It has some noticeable problems. We never find out exactly how or why our narrator gets repeatedly yanked back in time from contemporary California to early 19th-century Maryland. She and her husband accommodate themselves to their peculiar situation remarkably quickly. The end of the book is abrupt and jars with what we have learnt about Dana over the previous 250 pages.
And yet, it is a really good book.
I've written before about Butler's take on gender and race, in her most famous short story. I've also written before about antebellum slavery, on a plantation owned by a family whose name, oddly enough, was Butler. In Kindred, Octavia Butler takes her narrator back to the early nineteenth century, but she also brings slavery forward to our own time, both the physical marks of it in the scars on Dana's back and her missing arm, and the changes it makes to her mental map of her past and present, and it's that jarring disconnect/connect which makes the book so memorable and thought-provoking.

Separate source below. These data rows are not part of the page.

Calculated properties

bare (0001) face of ruthenium, reaction [CH3O3S]* + Hf(NMe2)4 → NMe2* + [CH3O3S]Hf(NMe2)3* (Hf(NMe2)4 = tetrakis(dimethylamido)hafnium) at a full inhibitor layer of methanesulfonic acid (bound by MeSO3H → CH3SO3* + ½ H2; 5.7 per nm²), 1.57 nm² cell, gas at 10 Pa / transition-state theory on r2SCAN+rVV10 (remark: not checked against measurements; a surface atom is drawn up, over an unknown barrier; from a constrained structure, not a true saddle; includes a rearrangement of the surface; with estimated vibrations) / log10 of the prefactor of the reaction from the adsorbed state in s⁻¹ (250 °C) 8.6 / log10 of the rate constant of the reaction from the adsorbed state in s⁻¹ (250 °C) -42.7
a-Si3N4 with 4.3 NH2/nm² and 4.3 NH/nm², reaction N-[C6H12BO2]* + MoCl5 → N-MoCl4* + [C6H12BO2]Cl at a full inhibitor layer of pinacolborane (bound by HBpin + H* → BC6H12O2* + H2; 1.7 per nm²), 1.16 nm² cell, gas at 10 Pa / transition-state theory on r2SCAN+rVV10 (remark: not checked against measurements; its edge-sharing tetrahedra may be unusually reactive; one patch of a glass that a learned potential made; the slab has a lower form; with estimated vibrations) / log10 of the prefactor of the reaction from the adsorbed state in s⁻¹ (400 °C) 11.6 / log10 of the rate constant of the reaction from the adsorbed state in s⁻¹ (400 °C) -4.0
amorphous WO3 with 4.1 OH per nm² (a model of tungsten's native oxide), reaction O-H* + RuO4 → O-RuO3(OH)*, 1.46 nm² cell, gas at 10 Pa / transition-state theory on r2SCAN+rVV10 (remark: this method missed its lab check on sticking probabilities; a lower path may exist; one patch of a glass that a learned potential made; with estimated vibrations) / log10 of the prefactor of the reaction from the adsorbed state in s⁻¹ (250 °C) 11.6 / log10 of the rate constant of the reaction from the adsorbed state in s⁻¹ (250 °C) 0.0
bare (111) face of copper, reaction HfCpCl3 → HfCl3* + C5H5* (HfCpCl3 = trichloro(cyclopentadienyl)hafnium) at a full inhibitor layer of aniline (bound by aniline → C6H6N* + ½ H2; 5.4 per nm²), 1.48 nm² cell, gas at 10 Pa / transition-state theory on r2SCAN+rVV10 (remark: not checked against measurements; a surface atom is drawn up, over an unknown barrier; from a constrained structure, not a true saddle; with estimated vibrations) / log10 of the prefactor of the reaction from the adsorbed state in s⁻¹ (250 °C) 12.7 / log10 of the rate constant of the reaction from the adsorbed state in s⁻¹ (250 °C) -21.0
amorphous SiO2 with 4.1 OH/nm², reaction [C2H3O2]* + Mo(NMe2)4 → NMe2* + [C2H3O2]Mo(NMe2)3 (Mo(NMe2)4 = tetrakis(dimethylamido)molybdenum) at a full inhibitor layer of acetic acid (bound by AcOH + OH* → C2H3O2* + H2O; 3.4 per nm²), less one molecule per cell,, 1.45 nm² cell, gas at 10 Pa / transition-state theory on r2SCAN+rVV10 (remark: not checked against measurements; from a constrained structure, not a true saddle; one patch of a glass that a learned potential made; the slab has a lower form; with estimated vibrations) / log10 of the prefactor of the reaction from the adsorbed state in s⁻¹ (250 °C) 13.1 / log10 of the rate constant of the reaction from the adsorbed state in s⁻¹ (250 °C) 5.8
AlN(0001), with NH2 on three in four of the top Al atoms and NH3 on the rest, carrying the product of Ru(tmm)(CO)3 → Ru(tmm)(CO)2* + CO, reaction Ru(tmm)(CO)2* + H2 → RuH(CO)2(tmm·H)* (and then RuC6H8O2 leaves to the gas), 1.00 nm² cell, gas at 10 Pa / transition-state theory on r2SCAN+rVV10 (remark: not checked against measurements; the polar slab has an unscreened field; the precursor's own reaction is doubtful; the saddle may be that of another motion) / log10 of the prefactor of the reaction from the adsorbed state in s⁻¹ (250 °C) 11.2 / log10 of the rate constant of the reaction from the adsorbed state in s⁻¹ (250 °C) 3.2
bare (110) face of tungsten, reaction MoF6 → MoF5* + F* at a full inhibitor layer of bis(dimethylamino)dimethylsilane (bound by SiMe2(NMe2)2 → SiC4H12N* + C2H6N*; 1.3 per nm²), 1.48 nm² cell, gas at 10 Pa / transition-state theory on r2SCAN+rVV10 (remark: not checked against measurements; an unconfirmed saddle; other bonds change too; the inhibitors move aside, over an unknown barrier; with estimated vibrations) / log10 of the prefactor of the reaction from the adsorbed state in s⁻¹ (400 °C) 13.2 / log10 of the rate constant of the reaction from the adsorbed state in s⁻¹ (400 °C) 11.6
amorphous HfO2 with 6.7 OH/nm², reaction O-H* + HfCp2Me2 → O-Hf(C5H5)Me2* + CpH (HfCp2Me2 = bis(cyclopentadienyl)dimethylhafnium) at a full inhibitor layer of (dimethylamino)trimethylsilane (bound by SiMe3(NMe2) + H* → SiC3H9* + C2H7N; 2.5 per nm²), less one molecule per cell,, 1.19 nm² cell, gas at 10 Pa / transition-state theory on r2SCAN+rVV10 (remark: not checked against measurements; from a constrained structure, not a true saddle; one patch of a glass that a learned potential made; with estimated vibrations) / log10 of the prefactor of the reaction from the adsorbed state in s⁻¹ (250 °C) 11.3 / log10 of the rate constant of the reaction from the adsorbed state in s⁻¹ (250 °C) -11.3
amorphous Al2O3 with 7.2 OH/nm², reaction O-H* + Mo(PhEt)2 → O-Mo(PhEt)(PhEt·H)* (Mo(PhEt)2 = bis(ethylbenzene)molybdenum) at a full inhibitor layer of bis(dimethylamino)dimethylsilane (bound by SiMe2(NMe2)2 + H* → SiC4H12N* + C2H7N; 1.8 per nm²), 1.11 nm² cell, gas at 10 Pa / transition-state theory on r2SCAN+rVV10 (remark: not checked against measurements; a spectator ligand has slipped on or left its metal; an unconfirmed saddle; crowded by its periodic images; one patch of a glass that a learned potential made; the slab has a lower form; with estimated vibrations) / log10 of the prefactor of the reaction from the adsorbed state in s⁻¹ (250 °C) 12.2 / log10 of the rate constant of the reaction from the adsorbed state in s⁻¹ (250 °C) -17.7
bare TiN(100), reaction [C6H5N]H* + WF6 → [C6H5N]WF5* + HF at a full inhibitor layer of aniline (bound by aniline → C6H6N* + ½ H2; 4.5 per nm²), less one molecule per cell,, 1.78 nm² cell, gas at 10 Pa / transition-state theory on r2SCAN+rVV10 (remark: not checked against measurements; from a constrained structure, not a true saddle; the adsorbed precursor is ionized, so this holds only at about one per cell; the top may be a constrained point on the way into the layer; with estimated vibrations) / log10 of the prefactor of the reaction from the adsorbed state in s⁻¹ (400 °C) 12.2 / log10 of the rate constant of the reaction from the adsorbed state in s⁻¹ (400 °C) 8.2
bare (110) face of molybdenum, reaction [C5H7O2]* + Ru(tmm)(CO)3 → [C5H7O2]Ru(tmm)(CO)2* + CO (Ru(tmm)(CO)3 = tricarbonyl(trimethylenemethane)ruthenium) at a full inhibitor layer of acetylacetone (enol) (bound by Hacac → C5H7O2* + ½ H2; 3.3 per nm²), 1.54 nm² cell, gas at 10 Pa / transition-state theory on r2SCAN+rVV10 (remark: not checked against measurements; a higher saddle may lie on the way; an unconfirmed saddle; with estimated vibrations) / log10 of the prefactor of the reaction from the adsorbed state in s⁻¹ (250 °C) 10.8 / log10 of the rate constant of the reaction from the adsorbed state in s⁻¹ (250 °C) -16.1
bare Pt(111), reaction MoCl5 → MoCl4* + Cl* at a full inhibitor layer of ethanol (bound by EtOH → C2H5O* + ½ H2; 4.2 per nm²), 1.67 nm² cell, gas at 10 Pa / transition-state theory on r2SCAN+rVV10 (remark: not checked against measurements; from a constrained structure, not a true saddle; the reference layer relaxed to a lower form; with estimated vibrations) / log10 of the prefactor of the reaction from the adsorbed state in s⁻¹ (400 °C) 13.2 / log10 of the rate constant of the reaction from the adsorbed state in s⁻¹ (400 °C) 9.4
hydroxylated m-ZrO2(-111) with 4.5 bridging OH/nm², reaction O-H* + Ru(tmm)(CO)3 → O-Ru(CO)3(tmm·H)* (Ru(tmm)(CO)3 = tricarbonyl(trimethylenemethane)ruthenium) at a full inhibitor layer of aniline (bound by aniline + OH* → C6H6N* + H2O; 2.3 per nm²), 1.33 nm² cell, gas at 10 Pa / transition-state theory on r2SCAN+rVV10 (remark: not checked against measurements; from a constrained structure, not a true saddle; the true top may be higher; with estimated vibrations) / log10 of the prefactor of the reaction from the adsorbed state in s⁻¹ (250 °C) 13.1 / log10 of the rate constant of the reaction from the adsorbed state in s⁻¹ (250 °C) -4.7
bare (0001) face of cobalt, reaction MoO2Cl2 → MoOCl2* + O*, 0.84 nm² cell, gas at 10 Pa / transition-state theory on r2SCAN+rVV10 (remark: this method missed its lab check on sticking probabilities; with estimated vibrations) / log10 of the prefactor of the reaction from the adsorbed state in s⁻¹ (250 °C) 13.2 / log10 of the rate constant of the reaction from the adsorbed state in s⁻¹ (250 °C) 5.5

Also, Butler's writing style is memorably sparse. She shows rather than tells; sometimes I wish she would even show a bit more of her characters' emotional reactions to what happens to them. But it's not always a bad thing to make the reader work a bit to grasp what is going on. And the brutal facts of slavery and of the human spirit's adaptation to it pretty much speak for themselves; at least, they do when Butler is describing them. Although the brutality of her fictional Maryland slaveholding is actually not as bad as the real Carolinas plantation described by Fanny Kemble a little later in time, it seems more shocking to have it witnessed by someone who is a contemporary of ours.
I read this book for the 50books_poc book club, and I'm glad I did.